YOUR OBJECTIVE
Beginning with the line that holds "Ta -0.003 -8.821 5.788" in the data below, give again every line through the one that holds "Ta -1.946 -7.13 7.702", exactly as written.

Segment Start: GIVEN DATA

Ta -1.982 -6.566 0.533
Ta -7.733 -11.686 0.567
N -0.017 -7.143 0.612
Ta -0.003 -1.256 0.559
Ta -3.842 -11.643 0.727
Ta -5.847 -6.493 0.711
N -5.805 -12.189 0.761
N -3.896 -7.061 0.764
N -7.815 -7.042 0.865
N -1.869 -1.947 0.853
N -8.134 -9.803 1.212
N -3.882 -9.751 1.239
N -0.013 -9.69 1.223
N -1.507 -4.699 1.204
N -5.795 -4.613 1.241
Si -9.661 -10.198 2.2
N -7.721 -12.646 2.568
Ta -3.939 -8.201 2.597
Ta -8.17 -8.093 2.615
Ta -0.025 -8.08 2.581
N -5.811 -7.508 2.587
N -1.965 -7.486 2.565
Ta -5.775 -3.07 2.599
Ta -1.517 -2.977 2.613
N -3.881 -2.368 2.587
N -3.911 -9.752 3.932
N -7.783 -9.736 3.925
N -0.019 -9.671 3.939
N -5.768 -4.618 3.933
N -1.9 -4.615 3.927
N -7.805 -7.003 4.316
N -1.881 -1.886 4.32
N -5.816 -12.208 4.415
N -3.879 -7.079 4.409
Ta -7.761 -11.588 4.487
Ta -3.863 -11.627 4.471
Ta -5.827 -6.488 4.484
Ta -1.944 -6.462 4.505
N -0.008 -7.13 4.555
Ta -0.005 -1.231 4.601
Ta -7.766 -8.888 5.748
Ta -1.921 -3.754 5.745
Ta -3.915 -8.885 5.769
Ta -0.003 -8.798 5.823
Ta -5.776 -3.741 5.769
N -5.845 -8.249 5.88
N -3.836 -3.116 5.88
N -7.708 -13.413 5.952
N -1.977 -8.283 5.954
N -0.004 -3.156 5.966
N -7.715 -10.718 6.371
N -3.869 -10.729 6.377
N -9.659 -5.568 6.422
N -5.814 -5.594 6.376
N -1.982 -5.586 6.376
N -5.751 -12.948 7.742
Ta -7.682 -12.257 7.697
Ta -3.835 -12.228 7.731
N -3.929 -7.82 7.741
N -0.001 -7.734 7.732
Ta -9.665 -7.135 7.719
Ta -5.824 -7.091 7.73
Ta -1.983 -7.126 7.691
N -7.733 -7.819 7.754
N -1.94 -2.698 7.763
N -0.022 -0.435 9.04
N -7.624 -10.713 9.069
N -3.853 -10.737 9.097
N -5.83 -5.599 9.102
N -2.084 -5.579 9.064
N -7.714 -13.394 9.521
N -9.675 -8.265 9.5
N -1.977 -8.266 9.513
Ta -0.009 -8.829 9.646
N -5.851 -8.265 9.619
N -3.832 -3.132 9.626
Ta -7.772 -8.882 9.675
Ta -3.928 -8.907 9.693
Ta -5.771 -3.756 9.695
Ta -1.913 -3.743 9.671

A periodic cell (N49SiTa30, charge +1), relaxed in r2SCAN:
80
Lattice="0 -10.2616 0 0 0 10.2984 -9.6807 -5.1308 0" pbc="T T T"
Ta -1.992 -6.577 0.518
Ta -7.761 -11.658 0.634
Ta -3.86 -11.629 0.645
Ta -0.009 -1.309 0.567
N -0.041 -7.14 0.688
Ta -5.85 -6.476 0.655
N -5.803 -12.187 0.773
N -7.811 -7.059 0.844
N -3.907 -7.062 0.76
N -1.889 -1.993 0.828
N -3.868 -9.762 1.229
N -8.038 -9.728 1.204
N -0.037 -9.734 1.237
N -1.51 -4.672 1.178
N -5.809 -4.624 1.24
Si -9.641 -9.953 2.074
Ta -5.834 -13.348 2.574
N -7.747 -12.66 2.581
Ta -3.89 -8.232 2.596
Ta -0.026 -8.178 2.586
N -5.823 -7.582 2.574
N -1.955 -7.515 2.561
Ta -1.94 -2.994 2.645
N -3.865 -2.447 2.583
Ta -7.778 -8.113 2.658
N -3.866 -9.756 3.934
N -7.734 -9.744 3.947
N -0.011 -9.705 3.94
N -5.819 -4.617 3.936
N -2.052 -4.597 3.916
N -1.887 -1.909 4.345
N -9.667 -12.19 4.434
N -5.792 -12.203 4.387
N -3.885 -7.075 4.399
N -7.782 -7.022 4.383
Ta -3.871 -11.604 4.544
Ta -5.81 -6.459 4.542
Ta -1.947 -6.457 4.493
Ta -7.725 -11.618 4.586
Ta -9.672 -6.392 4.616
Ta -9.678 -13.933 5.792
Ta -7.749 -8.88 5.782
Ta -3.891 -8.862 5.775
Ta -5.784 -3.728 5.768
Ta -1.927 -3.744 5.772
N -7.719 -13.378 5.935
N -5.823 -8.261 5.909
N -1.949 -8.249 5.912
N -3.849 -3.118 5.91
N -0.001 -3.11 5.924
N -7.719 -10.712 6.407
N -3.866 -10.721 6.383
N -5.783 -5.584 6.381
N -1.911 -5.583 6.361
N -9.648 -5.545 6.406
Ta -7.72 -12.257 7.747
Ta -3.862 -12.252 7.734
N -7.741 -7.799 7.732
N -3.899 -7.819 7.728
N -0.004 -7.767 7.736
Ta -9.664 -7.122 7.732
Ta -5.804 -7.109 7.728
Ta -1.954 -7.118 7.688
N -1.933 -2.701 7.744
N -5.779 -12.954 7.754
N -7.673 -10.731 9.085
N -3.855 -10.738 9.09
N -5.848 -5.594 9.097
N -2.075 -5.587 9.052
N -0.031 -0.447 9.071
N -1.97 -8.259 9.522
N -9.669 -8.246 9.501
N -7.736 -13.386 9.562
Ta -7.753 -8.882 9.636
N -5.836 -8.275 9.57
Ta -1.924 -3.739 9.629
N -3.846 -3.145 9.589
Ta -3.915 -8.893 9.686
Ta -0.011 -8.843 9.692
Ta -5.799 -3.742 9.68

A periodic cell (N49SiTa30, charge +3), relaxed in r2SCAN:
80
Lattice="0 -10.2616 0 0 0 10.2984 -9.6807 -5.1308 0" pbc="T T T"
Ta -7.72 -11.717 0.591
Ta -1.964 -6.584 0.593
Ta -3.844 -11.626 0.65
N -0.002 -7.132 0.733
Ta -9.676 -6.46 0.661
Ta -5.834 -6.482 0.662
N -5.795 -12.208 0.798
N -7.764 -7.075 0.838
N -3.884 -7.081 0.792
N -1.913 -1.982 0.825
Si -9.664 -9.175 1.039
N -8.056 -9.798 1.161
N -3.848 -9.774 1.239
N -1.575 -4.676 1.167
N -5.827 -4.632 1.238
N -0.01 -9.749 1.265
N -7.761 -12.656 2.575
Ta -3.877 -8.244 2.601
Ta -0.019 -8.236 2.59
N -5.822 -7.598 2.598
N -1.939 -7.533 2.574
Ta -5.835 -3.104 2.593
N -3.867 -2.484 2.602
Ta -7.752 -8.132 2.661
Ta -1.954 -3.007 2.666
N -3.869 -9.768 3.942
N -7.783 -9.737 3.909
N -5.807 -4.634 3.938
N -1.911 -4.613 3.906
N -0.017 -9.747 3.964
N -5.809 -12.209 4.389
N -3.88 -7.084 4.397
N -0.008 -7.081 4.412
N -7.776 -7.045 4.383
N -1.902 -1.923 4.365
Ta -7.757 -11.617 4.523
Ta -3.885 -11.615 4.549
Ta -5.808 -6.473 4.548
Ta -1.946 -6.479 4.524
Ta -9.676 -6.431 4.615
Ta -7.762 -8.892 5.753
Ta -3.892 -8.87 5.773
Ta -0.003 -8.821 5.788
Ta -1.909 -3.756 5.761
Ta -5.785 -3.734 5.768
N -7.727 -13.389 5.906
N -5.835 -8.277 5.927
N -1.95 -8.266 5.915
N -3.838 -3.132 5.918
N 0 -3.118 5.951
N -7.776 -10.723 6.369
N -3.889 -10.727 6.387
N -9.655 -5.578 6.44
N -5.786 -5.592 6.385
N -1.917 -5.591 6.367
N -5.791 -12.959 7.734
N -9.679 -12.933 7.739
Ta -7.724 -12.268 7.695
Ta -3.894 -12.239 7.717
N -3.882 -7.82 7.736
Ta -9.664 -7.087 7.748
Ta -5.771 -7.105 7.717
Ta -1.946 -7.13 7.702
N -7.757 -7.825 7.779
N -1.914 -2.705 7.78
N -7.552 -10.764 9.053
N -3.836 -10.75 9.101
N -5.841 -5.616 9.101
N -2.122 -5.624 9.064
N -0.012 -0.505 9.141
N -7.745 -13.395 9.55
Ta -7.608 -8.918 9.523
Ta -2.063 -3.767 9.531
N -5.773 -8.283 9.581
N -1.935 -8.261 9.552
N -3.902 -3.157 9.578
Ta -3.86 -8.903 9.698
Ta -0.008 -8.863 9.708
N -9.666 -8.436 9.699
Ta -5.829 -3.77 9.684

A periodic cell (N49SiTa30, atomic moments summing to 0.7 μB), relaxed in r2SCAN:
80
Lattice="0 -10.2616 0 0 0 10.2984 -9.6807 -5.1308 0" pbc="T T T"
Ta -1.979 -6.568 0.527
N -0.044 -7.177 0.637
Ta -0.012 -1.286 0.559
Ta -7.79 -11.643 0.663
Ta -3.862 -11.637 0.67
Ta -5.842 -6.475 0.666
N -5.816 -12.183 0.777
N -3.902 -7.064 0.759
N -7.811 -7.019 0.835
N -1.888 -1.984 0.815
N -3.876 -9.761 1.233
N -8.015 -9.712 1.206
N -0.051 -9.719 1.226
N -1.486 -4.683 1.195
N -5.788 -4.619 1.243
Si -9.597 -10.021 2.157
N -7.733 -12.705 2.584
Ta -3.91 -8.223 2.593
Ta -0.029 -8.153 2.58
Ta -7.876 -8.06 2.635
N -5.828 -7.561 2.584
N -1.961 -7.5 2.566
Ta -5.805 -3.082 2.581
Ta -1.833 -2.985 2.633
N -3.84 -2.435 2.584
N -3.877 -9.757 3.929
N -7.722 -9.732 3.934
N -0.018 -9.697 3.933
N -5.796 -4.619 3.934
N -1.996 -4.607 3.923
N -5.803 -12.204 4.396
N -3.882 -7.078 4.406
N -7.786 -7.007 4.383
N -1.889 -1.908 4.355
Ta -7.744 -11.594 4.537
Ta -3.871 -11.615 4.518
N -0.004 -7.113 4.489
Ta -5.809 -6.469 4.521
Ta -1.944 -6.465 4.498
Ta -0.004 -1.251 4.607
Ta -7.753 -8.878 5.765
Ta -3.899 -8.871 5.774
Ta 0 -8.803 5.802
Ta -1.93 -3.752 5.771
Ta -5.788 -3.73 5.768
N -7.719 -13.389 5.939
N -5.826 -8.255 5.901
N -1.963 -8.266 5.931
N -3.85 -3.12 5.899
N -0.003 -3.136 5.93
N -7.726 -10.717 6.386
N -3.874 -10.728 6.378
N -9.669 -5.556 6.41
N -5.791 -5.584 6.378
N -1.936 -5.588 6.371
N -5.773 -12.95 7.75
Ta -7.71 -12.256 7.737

Segment End: GIVEN DATA

ANSWER BOX
Ta -0.003 -8.821 5.788
Ta -1.909 -3.756 5.761
Ta -5.785 -3.734 5.768
N -7.727 -13.389 5.906
N -5.835 -8.277 5.927
N -1.95 -8.266 5.915
N -3.838 -3.132 5.918
N 0 -3.118 5.951
N -7.776 -10.723 6.369
N -3.889 -10.727 6.387
N -9.655 -5.578 6.44
N -5.786 -5.592 6.385
N -1.917 -5.591 6.367
N -5.791 -12.959 7.734
N -9.679 -12.933 7.739
Ta -7.724 -12.268 7.695
Ta -3.894 -12.239 7.717
N -3.882 -7.82 7.736
Ta -9.664 -7.087 7.748
Ta -5.771 -7.105 7.717
Ta -1.946 -7.13 7.702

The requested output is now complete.